Model Evaluation

Model evaluation is to use metrics to reflect the accuracy of the model under the expected target. The metrics are determined by model tasks. Model evaluation is an important basis for adjusting the super-parameters in training and evaluating the effect of the model. The input to the metric function is the predicted preds and labels for the current model, and the output is customized. The metric function is very similar to the loss function, but metric is not a component of the model training network.

Users can get the current predicted preds and labels through training network, and customize the metric function on the Python side, or accelerate the metric calculation on the GPU by customizing the C++ Operator.

The paddle.fluid.metrics module contains this feature.

Common metrics

The metric function varies with different model tasks, and so does the metric construction.

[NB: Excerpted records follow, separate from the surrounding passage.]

Properties predicted by machine learning for known or invented materials (not calculations):

We ran an ML model of the study of adsorption in HSE06 (starting from r2SCAN's structures) on the (11-20) surface of InAlAs2 (space group R3m) and found that its adsorption energy of OH by HSE06 is -0.13 eV.

We ran ML-r2SCAN+U on monoclinic MnZnCr4PO11 (space group C2/c) (remark: without LO-TO splitting) and found that its top optical phonon is 896 cm-1.

When a single gallium impurity atom in bct In is calculated with ML-r2SCAN, the heat of solution from its element is 0.41 eV.

We ran ML-r2SCAN on the a-HfSiO4/Ru3Ti interface (remark: a learned potential made the glass) and found that its unrelaxed work of separation is 1.69 J/m².

We ran ML-r2SCAN+rVV10 on a two-layer HfNCl slab (remark: this method failed a lab check) and found that its work of separation is 0.251 J/m².

When orthorhombic Ba7Sn3O2 (space group Cmmm) is calculated with ML-HSE06, the energy of formation is -1.31 eV/atom.

When Na5GdO4 (space group Pmmn) is calculated with ML-r2SCAN+rVV10, the bulk modulus is 57 GPa.

We ran ML-r2SCAN with HSE06 band edges on Li_Zn in monoclinic Zn2Si2AsP3 (space group C2) (remark: further charges may be stable) and found that its transition level above valence band (+1/0) is 0.01 eV.

When trigonal Nb3Bi3B2O15 (space group P3121) is calculated with ML-r2SCAN, the mean linear thermal expansion at 300 K is 6.9 ppm/K.

When ScIr on Si(001) is calculated with ML-r2SCAN, the interface energy is 0.56 J/m².

We ran ML-r2SCAN with HSE06 band edges on Pt3In deposited on c-BN(110) (remark: this method failed a lab check) and found that its electron barrier is 2.76 eV.

When the 1L-SnS2/Sn(100) interface is calculated with ML-r2SCAN+rVV10 with HSE06 band edges (remark: this method failed a lab check), the electron barrier is 0.20 eV.

We ran ML-r2SCAN on rhombohedral Ti2V3Cr (space group R-3m) and found that its plasma frequency is 3.45 eV.

We ran ML-r2SCAN on CsF3 (space group Pnma) and found that its mean electron mass is 17.8 m_e.

When the trigonal Na3Sc5SnMo6O29(0001) surface (space group P-3m1) is calculated with ML-r2SCAN+rVV10, the ionization energy is 7.82 eV.

We ran ML-HSE06 on a-SiO2–Ta2O5–TiO2 (91.7 mol% SiO2, 4.2 mol% Ta2O5, 4.2 mol% TiO2) (remark: a learned potential made the glass) and found that its predicted gap with tail states is 5.58 eV.

When Si0.875Ge0.125/Si0.15625Ge0.84375 on Si0.4375Ge0.5625(001) is calculated with ML-HSE06 + spin-orbit coupling (remark: this method failed a lab check), the hole barrier from the first layer into the second is -0.53 eV.

We ran ML-r2SCAN on W with I in solid solution (800 K) and found that its free energy of segregation to grain boundaries is -2.33 eV.

We ran ML-r2SCAN on monoclinic PdGa15O17F15 (space group P2) (remark: without LO-TO splitting) and found that its top optical phonon is 779 cm-1.

When the Ga0.875Al0.125As/Ga0.9375Al0.0625As heterojunction, (001) orientation, at the in-plane lattice constant of GaAs0.875P0.125 is calculated with ML-HSE06 + spin-orbit coupling (remark: this method failed a lab check), the electron barrier from the first layer into the second is -0.05 eV.

When trigonal V6Cu6NiAu4 (space group P-3m1) is calculated with ML-r2SCAN, the plasma frequency is 2.84 eV.

When tetragonal La2Pt4ZnGa3 (space group P-4m2) is calculated with ML-r2SCAN, the plasma frequency is 4.18 eV.

When the orthorhombic Ba2NpO3N(1 1 0) surface (space group Immm) is calculated with ML-r2SCAN, the ionization energy is 2.80 eV.

When a film of Co(0001) [P63/mmc] on RbLaO2(10-14) [R-3m], lattice match 2 is calculated with ML-r2SCAN+rVV10 (remark: this method failed a lab check), the work of separation is 0.99 J/m².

A fitted model's guesses for possibly hypothetical materials (not simulated directly)

| formula | functional | remark | barrier height for electrons going from the semiconductor to the insulator [eV] |
|---|---|---|---|
| interface between a-Si0.6Hf0.4O1.45N0.36 and Si3Ge | ML-r2SCAN with hybrid band edges | a learned potential made the glass; this method failed a lab check | 2.14 |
Ce3HfAl16W4 (I-4m2) | ML-r2SCAN | spectral width of the indefinite-permittivity range 0.000 eV
W-Nb-Fe compound W₂NbFe₃ (P4/mmm) | ML-r2SCAN | spin polarisation P(EF) 21 %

Estimates, from a fitted model

For each compound: ML-estimated thermal conductivity [W/mK]; ML-estimated Debye temperature [K]; ML-estimated heat of formation [eV/atom]; ML-estimated shear modulus μ [GPa]; ML-estimated Young's modulus [GPa]
SrSn2F6 [P-1] | 1.02 230 -2.95 16.2 39
Co3Ge2Te6 | 1.61 196 -0.19 20.3 54
Al2Ga16Te9As12 | 3.87 258 -0.48 30.7 76
La3Al5O12 | 6.8 576 -3.62 79 200
Mn2Si | 9.2 554 -0.33 96 250
LaSnI2N7Cl3 | 1.13 166 -0.49 8.4 21
RbNa2As | 1.08 221 -0.50 11.0 27
MnAl2GeSb2Se5 | 1.02 212 -0.62 17.1 43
# Approximate values from a learned model for possibly hypothetical materials

When lanthanum fluoride (LaF3) in Pnma is calculated with ML-DFT-r2SCAN, the C11 is 168 GPa.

Estimates from a network trained on simulations for real and hypothetical materials.

- Ga62H17N17Ti4 glass (1.921 g/cc): ML-r2SCAN+rVV10 (remark: a learned potential made the glass) tensile modulus 81 GPa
- YHf3O3N3 (Immm): ML-HSE06 predicted band gap 3.44 eV
- monoclinic GeLaP2 (No. 11): ML-HSE06 predicted band gap 0.00 eV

* Nb6CoAl (Pm-3): ML-r²SCAN elastic shear modulus 80 GPa
* triclinic Al$_{2}$SiO$_{5}$ (P$\bar{1}$), B atom occupying a Si lattice site: ML-r2SCAN with HSE06 band edges (remark: further charges may be stable) (0/1-) defect level above the top of the valence band 2.22 eV
* Sc5Pb3 on ZnO(000-1): ML-r2SCAN with HSE06 band edges (remark: this method failed a lab check) Φ$_{Bn}$ -0.12 eV
* monolayer InSe on 1T-TaSe2: ML-r2SCAN+rVV10 with HSE06 band edges (remark: this method failed a lab check) Φ$_{Bn}$ 0.84 eV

compound	space group	case	theory	median speed of heat-carrying phonons [km s⁻¹]
GaCsSe₂	Fddd	at 300 K	ML-r2SCAN+rVV10	1.50
K2WO4	R-3	at 300 K	ML-DFT-r2SCAN	1.69
LiYTeSe	Cmm2	at 300 K	ML-r2SCAN+rVV10	1.87
ZnBeSe2	Pna21	at 300 K	ML-DFT-r2SCAN	2.52
AgPr₂C₂N₄F₃	C2/c	at 300 K	ML-DFT-r2SCAN	2.31
BiFe2ScO6	R3	at 300 K	ML-r2SCAN+U	2.94
Hf₂La₃Rb₄K₆F₂₇	Cmcm	at 300 K	ML-DFT-r2SCAN	1.87
Fe₂Ra₃S₆	I4/mmm	at 300 K	ML-r2SCAN+U	1.87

Surrogate-model predictions for possibly hypothetical materials.

Crystal, Symmetry, Method, Valence-band hole effective mass [mₑ]
Y6V2Te2Cl2O11, #160, ML-r2SCAN, 1.21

A fitted model's guesses for materials that may not exist:

| Compound | Functional | Density [g/cm³] |
|---|---|---|
| amorphous Si61Al24Y15 oxide | an ML model of a learned potential | 2.76 |
| melt-quenched amorphous Si–Al–Y–Sc–O–N (30.1 at.% Si, 1.7 at.% Al, 1.4 at.% Y, 1.4 at.% Sc, 62.1 at.% O and 3.3 at.% N) | an ML model of a learned potential | 2.41 |
| amorphous Ti48Ta32La20 oxide | an ML model of a learned potential | 5.82 |
| amorphous As29Sb27Si16Te28 | an ML model of a learned potential | 5.15 |
| melt-quenched amorphous GeSiSe (atomic ratio Ge:Si:Se = 16:10:74) | an ML model of a learned potential | 3.63 |
| melt-quenched amorphous Si–La–Ta–O (19.3 at.% Si, 7 at.% La, 7 at.% Ta and 66.7 at.% O) | an ML model of a learned potential | 4.25 |
| melt-quenched amorphous Si–Sr–Ti–O (20.2 at.% Si, 14.1 at.% Sr, 3.8 at.% Ti and 62 at.% O) | an ML model of a learned potential | 3.31 |
| amorphous As74Sm26 oxide | an ML model of a learned potential | 4.28 |
| melt-quenched amorphous Si–Ta–O (19.8 at.% Si, 11.6 at.% Ta and 68.6 at.% O) | an ML model of a learned potential | 3.95 |
| melt-quenched amorphous Si–Y–O–N (30 at.% Si, 8.9 at.% Y, 36.7 at.% O and 24.4 at.% N) | an ML model of a learned potential | 3.32 |
| amorphous As12Mg73Se15 | an ML model of a learned potential | 3.26 |
| amorphous Ge40S46Te14 | an ML model of a learned potential | 3.65 |
| amorphous S28Sb10Si7Se45Te10 | an ML model of a learned potential | 3.88 |
| melt-quenched amorphous GaGeAsSe (atomic ratio Ga:Ge:As:Se = 9:58:22:11) | an ML model of a learned potential | 4.87 |
| melt-quenched amorphous Al–Si–La–O–N (21.3 at.% Al, 9.5 at.% Si, 8.7 at.% La, 53.9 at.% O and 6.7 at.% N) | an ML model of a learned potential | 3.76 |
| amorphous As58Sr24Sc18 oxide | an ML model of a learned potential | 3.96 |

The labels in regression task are real numbers, you can refer to the MSE (Mean Squared Error) method for help. The commonly used metrics for classification tasks are classification metrics. The metric function mentioned in this paper is generally metrics of binary classification. For details of metrics for multi-category and multi-label tasks, please read the corresponding API documents. For example, the ranking metric auc function works for multi-classification tasks because these tasks can be used as a 0,1 classification task. Fluid contains common classification metrics, such as Precision, Recall, Accuracy, etc. Please read the API documentation for more. Take Precision as an example, the specific method is

import paddle.fluid as fluid
import numpy as np

metric = fluid.metrics.Precision()

# generate the preds and labels

preds = [[0.1], [0.7], [0.8], [0.9], [0.2],
         [0.2], [0.3], [0.5], [0.8], [0.6]]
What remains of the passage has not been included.